"The city remains the most likely venue for global tensions with Iran to spill over onto American soil," Silber told the House Homeland Security Committee.
Tensions with Iran have increased over the country's unwillingness to scale back its nuclear program.
Last month, Homeland Security Secretary Janet Napolitano said that she was concerned that Hezbollah would attempt a terrorist attack on American soil and that she had been in touch with U.S. Jewish groups. Napolitano said she wasn't aware of any specific threats to the groups or other U.S. targets.
Government officials estimate "hundreds" of Iranian and Hezbollah operatives are in the United States, said Rep. Peter King (R., N.Y.), the homeland security panel's chairman.
"We have a duty to prepare for the worst," he said.
Rep. Bennie Thompson of Mississippi, the panel's senior Democrat, complained that Obama administration officials weren't among the witnesses at the hearing.
"I am concerned about whether the testimony we received will be based on current information," said Thompson. "We should not engage in a public discussion that creates fear and delivers misinformation."
New York police are facing criticism for conducting surveillance of Muslim communities. Human Rights Watch on Tuesday requested in a letter to Attorney General Eric Holder that the Justice Department formally investigate the city department's actions.
The United States and Europe have tightened economic sanctions on Iran since a Nov. 8 U.N. atomic inspectors' report raised questions about Iran's nuclear program.
The Iranian surveillance has gone on for years, Silber said. In early 2010, federal air marshals found four people who said they worked for the Islamic Republic of Iran Broadcasting Co. videotaping and photographing the Wall Street heliport, he said. One person held a camera at waist level, focusing on the structure and not the helicopters in the air, he said.

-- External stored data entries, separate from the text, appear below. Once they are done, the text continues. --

DFT results

When P63/mmc La(0001) on Fd-3m LaMg2(111) is calculated with r2SCAN+rVV10, the work of interfacial separation is 1.96 J/m2, the shortest film–substrate distance is 3.48 Å and the contact potential difference Φ(La) − Φ(LaMg$_{2}$) is -0.494 eV.
When YPt$_{2}$(110) grown on SiGe(110) is calculated with r2SCAN+rVV10 (remark: this method failed a lab check: work of separation), the work of interfacial separation is 2.91 J/m2.
We ran r2SCAN+rVV10 on NaCl(110) grown on trigonal Si$_{3}$N$_{4}$(10$\bar{1}$0) and found that its work of interfacial separation is 1.31 J/m2, its shortest film–substrate distance is 2.09 Å and its interface dipole is -0.532 eV.
When W(110) on SiO2(0001) (quartz structure) is calculated with r2SCAN+rVV10 (remark: this method failed a lab check: a work of adhesion's change between two substrates), the work of separation (WoS) is 0.320 J/m2, the adhesion work (no more than twice the surface energy of the metal) is 0.319 J/m2 and the contact angle θ is 157 degrees.
When Fm-3m AgCl(100) on I4/mmm Sr3Ti2O7(001) is calculated with r2SCAN+rVV10, the work of interfacial separation is 1.08 J/m2, the shortest film–substrate distance is 2.37 Å and the interface dipole is 2.12 eV.
When CaI$_{2}$(0001) grown on Mg$_{2}$Si(111) is calculated with r2SCAN+rVV10, the work of interfacial separation is 0.240 J/m2, the shortest film–substrate distance is 3.18 Å and the interface dipole is -0.392 eV.
We ran r2SCAN+rVV10 on Ir(110) grown on HfN(100), lattice match 2 and found that its work of interfacial separation is 4.13 J/m2, its shortest film–substrate distance is 2.12 Å and its contact potential difference Φ(Ir) − Φ(HfN) is 2.96 eV.
We ran r2SCAN+rVV10 on MgF$_{2}$(110) grown on Sr$_{4}$As$_{2}$O(110) and found that its work of interfacial separation is 0.704 J/m2, its shortest film–substrate distance is 2.37 Å and its interface dipole is 2.09 eV.
We ran r2SCAN+rVV10 on F-43m BeTe(110) on Cc Ga2Se3(010) and found that its work of interfacial separation is 1.10 J/m2, its shortest film–substrate distance is 2.25 Å and its interface dipole is 0.483 eV.
When Zr(10$\bar{1}$0) grown on MgO(100), lattice match 2 is calculated with r2SCAN+rVV10 (remark: this method failed a lab check: work of separation), the work of interfacial separation is 1.20 J/m2.
We ran r2SCAN+rVV10 on NaLuS$_{2}$(10$\bar{1}$4) grown on RuSi(110) and found that its work of interfacial separation is 1.01 J/m2, its shortest film–substrate distance is 2.19 Å and its interface dipole is -1.47 eV.
We ran r2SCAN+rVV10 on Rh(001) on In2O3(0001) (corundum structure) (remark: this method failed a lab check: a work of adhesion's change between two substrates) and found that its work of separation (WoS) is 1.59 J/m2, its adhesion work (no more than twice the surface energy of the metal) is 1.59 J/m2 and its contact angle θ is 119 degrees.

Several members of the Iranian delegation to the United Nations in 2008 were seen taking pictures of the Metropolitan Transportation Authority train tracks inside Grand Central Station, Silber said. In the early to mid-2000s, police interviewed people with ties to the Iranian government who were taking pictures and videotaping infrastructure, he said.
Hezbollah's presence in the New York region has been uncovered in investigations, Silber said. Twenty-six people, including a former Brooklyn resident, were indicted in 2009 for conspiring to provide material support to Hezbollah by obtaining weapons, and raising money through the sale of fraudulent passports and other schemes, Silber said.